Question
Thanks everyone for previous answers, I appreciate the assistance.
I have co-founded a startup based in CA. We develop software and mobile apps, specializing in financial services and consulting businesses.
Regarding patent protection, I know that a patent won't be granted for something that has already been published in a journal etc. and is therefore not "new". Is this always true? In any case, I was wondering what kind of conduct would qualify as making the invention public. For instance, we are a new company and some of our new developments I like to discuss in small circles of experts in the field, who generally keep in touch and provide feedback. I guess the question is, when is something so "public" it would not be patentable anymore?

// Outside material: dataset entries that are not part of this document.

* orthorhombic ScCuBaSeS2 (Cmcm): r2SCAN constant-volume specific heat capacity at 298 K 0.362 kJ/(kg K)
* FePO4·2H2O (P21/c): r²SCAN+U constant-volume specific heat capacity at 298 K 0.867 kJ/(kg K)
* triclinic FrSbBrF3 (P-1): r2SCAN constant-volume specific heat capacity at 298 K 0.283 kJ/(kg K)
* KNa2BN2 (I4/mmm): r2SCAN constant-volume specific heat capacity at 298 K 0.946 kJ/(kg K)
* hexagonal Ga2S3: r2SCAN constant-volume specific heat capacity at 298 K 0.469 kJ/(kg K)
* perovskite VYO3 (Pnma): r²SCAN+U constant-volume specific heat capacity at 298 K 0.510 kJ/(kg K)
* triclinic VCuO3F (P-1): r2SCAN constant-volume specific heat capacity at 298 K 0.624 kJ/(kg K)
* VSb(PO4)2 (P21/m): r²SCAN+U constant-volume specific heat capacity at 298 K 0.546 kJ/(kg K)
* rhombohedral Al2Zn3S6 (R3): r2SCAN constant-volume specific heat capacity at 298 K 0.540 kJ/(kg K)
* trigonal ordered Cd0.2Zn0.8Te (P3m1): r²SCAN+rVV10 constant-volume specific heat capacity at 298 K 0.238 kJ/(kg K)
* Al2ZnO4 spinel (Fd-3m): r2SCAN constant-volume specific heat capacity at 298 K 0.642 kJ/(kg K)
* fergusonite NbErO4: r2SCAN constant-volume specific heat capacity at 298 K 0.349 kJ/(kg K)
* monoclinic ZnCu2SiTeS3 (Cm): r2SCAN constant-volume specific heat capacity at 298 K 0.404 kJ/(kg K)
* orthorhombic AlY3O6 (Cmc2_1): r2SCAN constant-volume specific heat capacity at 298 K 0.486 kJ/(kg K)
* rhombohedral FeAlB2O6 (R-3): r²SCAN+U constant-volume specific heat capacity at 298 K 0.730 kJ/(kg K)
* monoclinic EuOHBr (C2/m): r2SCAN constant-volume specific heat capacity at 298 K 0.318 kJ/(kg K)
* tetragonal MgAs2 (I4_122): r2SCAN constant-volume specific heat capacity at 298 K 0.399 kJ/(kg K)
* triclinic BaMoB2O6 (P-1): r²SCAN+U constant-volume specific heat capacity at 298 K 0.463 kJ/(kg K)
* monoclinic NbGdO4 (P2/c): r2SCAN constant-volume specific heat capacity at 298 K 0.365 kJ/(kg K)
* triclinic TaLi8O6 (P-1): r2SCAN constant-volume specific heat capacity at 298 K 0.810 kJ/(kg K)
* monoclinic TaEuO4 (P2/c): r2SCAN constant-volume specific heat capacity at 298 K 0.290 kJ/(kg K)
* orthorhombic ZrGeSeS3 (Cmc2_1): r²SCAN+rVV10 constant-volume specific heat capacity at 298 K 0.398 kJ/(kg K)
* monoclinic InYS3 (P2_1/m): r²SCAN+rVV10 constant-volume specific heat capacity at 298 K 0.382 kJ/(kg K)
* trigonal Er2O2S (P-3m1): r2SCAN constant-volume specific heat capacity at 298 K 0.263 kJ/(kg K)
* monoclinic CsMnF4·2H2O (C2/c): r²SCAN+U constant-volume specific heat capacity at 298 K 0.649 kJ/(kg K)
* rhombohedral Ga2Se3O12 (R-3): r2SCAN constant-volume specific heat capacity at 298 K 0.532 kJ/(kg K)
* trigonal PdLaSbO6 (P312): r2SCAN constant-volume specific heat capacity at 298 K 0.363 kJ/(kg K)
* orthorhombic SnAl2O4 (Ama2): r2SCAN constant-volume specific heat capacity at 298 K 0.517 kJ/(kg K)
* tetragonal CoZnMg6O8 (P4/mmm): r²SCAN+U constant-volume specific heat capacity at 298 K 0.765 kJ/(kg K)
* triclinic Zr3Sc4O12 (P-1): r2SCAN constant-volume specific heat capacity at 298 K 0.558 kJ/(kg K)
* monoclinic Mg3CaSi4O12 (C2): r2SCAN constant-volume specific heat capacity at 298 K 0.779 kJ/(kg K)
* orthorhombic Tb2BaO4 (Pnma): r2SCAN constant-volume specific heat capacity at 298 K 0.288 kJ/(kg K)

Answers: 2 public & 0 private
Technically, if a patent or printed publication discloses your invention, or if it has been in use or on sale, before you file a patent application, then you are prevented from getting a patent unless somehow the disclosure came from you as the inventor, either directly or indirectly, and also such disclosure had to be within one year of your patent application filing. If the disclosure was more than one year before your application filing, then such disclosure, even it was a disclosure from you as the inventor, prohibits you from obtaining a patent.

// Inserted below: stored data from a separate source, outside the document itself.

Computed values

InSc2N3 (space group No. 164), on the lattice of YSc2N3 by GGA-PBE → lowest Γ-point phonon frequency excluding acoustic modes (imaginary reported as negative) 94.81 cm⁻¹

Computed values

With DFT (r2SCAN), we obtain for Ti₄UN₄ (I4/m) a cell volume per atom of 11.7 Å^3/atom.

Calculations on Cd₂Ge₂As₃P (C2) with r2SCAN+rVV10 yield a cell volume per atom of 24.2 Å^3/atom.

Calculations on Hf₂YN₃ (P3̄m1) with DFT (r2SCAN) yield a cell volume per atom of 12.4 Å^3/atom.

With DFT (r2SCAN), we obtain for SnNbTi₂ (Cmcm) a cell volume per atom of 18.0 Å^3/atom.

With hybrid DFT (HSE06), we obtain for Sr17Cu18AgP18 (C2) a cell volume per atom of 20.7 Å^3/atom.

With r2SCAN+rVV10, we obtain for Sn₃La₅ (P6₃/mcm) a cell volume per atom of 34.2 Å^3/atom.

With DFT (PBEsol), we obtain for Ca3Ni2Ge3 (Cmcm) a cell volume per atom of 19.3 Å^3/atom.

With DFT (r2SCAN), we obtain for Pt₂Gd₅Sb (I4/mcm) a cell volume per atom of 26.6 Å^3/atom.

| Crystal | Space group | System | Functional | Remark | Result |
|---|---|---|---|---|---|
| GaPbF<sub>5</sub> | C2/c | - | SOGGA | - | median optical transition energy E<sub>med</sub> 8.714 eV |
| CoAg4Cu3 | P3m1 | - | EAM (force field) | - | average volume per atom 14.7 Å3/atom |
| Cs2Rb2KCuSb2 | R-3m | - | DFT-PBEsol | without LO-TO splitting | top zone-centre optical mode 233 cm⁻¹ |
| VMnCsF<sub>6</sub> | P312 | - | DFT-r2SCAN | - | average volume per atom 18.7 Å3/atom |
| CaSrP<sub>4</sub> | C2 | under an applied pressure of 3 GPa | DFT (LDA) | doubtful: the k-mesh, or the interpolation on it, may be too coarse | DOS within ~0.2 eV of E<sub>F</sub> 0.267 states/eV per atom |
| RuCo2NiAl2 | P3m1 | at 5 GPa | CHGNet 0.3.0 (machine-learned potential) | - | average volume per atom 11.8 Å3/atom |
| Ba<sub>3</sub>SiAlSn<sub>2</sub> | Imm2 | - | DFT-PBEsol | - | lowest optical-branch frequency at the BZ center (negative for an imaginary mode) 44.31 cm⁻¹ |
| ZnAl<sub>3</sub>Au<sub>2</sub> | Pn-3m | - | DFT-HSE06 | - | formation energy from the elements -0.36 eV/atom |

First-principles data

Within r2SCAN, TaTl₃S₄ (I4̄3m) is found to have a lattice constant a of 7.746 Å. In experiments on it, a = 7.67 Å (diffraction).

Within MS2, D023 ZrAl3 (I4/mmm) is found to have an energy of formation of -0.51 eV/atom. As measured, it has a formation enthalpy of -206 kJ/mol (at 298 K, by solution calorimetry).

CrAs (Pnma) was studied in PBE+D3, where its bulk modulus equals 103 GPa.

InSb₂S₄Cl (C2/m) (on the r2SCAN+rVV10 structure) was studied in G0W0 from PBE, where its calculated least direct gap equals 2.26 eV. Experimentally, it has a band gap of 1.8 eV (UV-vis diffuse reflectance).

Task: estimate the DFT (r2SCAN) result for NiLuSi3 (space group Cmmm).
Answer: volume 15.6 Å³/atom

Task: estimate the r2SCAN+rVV10 result for CsSeCN (space group P4/nmm).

As for what is "public", and your communication with others in your field, that becomes a bit more complex. The basic/general rule would be that something is made public outside the group of inventors or the inventor's company to whom the invention would probably be assigned. However, and this is where the complexity comes into play, if you disclose the invention to a third party, that is, one of your "experts" within your noted circle, and then they suggest or implement an improvement or other embodiment, then they might be considered to be a co-inventor and therefore there has not really been a public disclosure beyond the inventorship entity.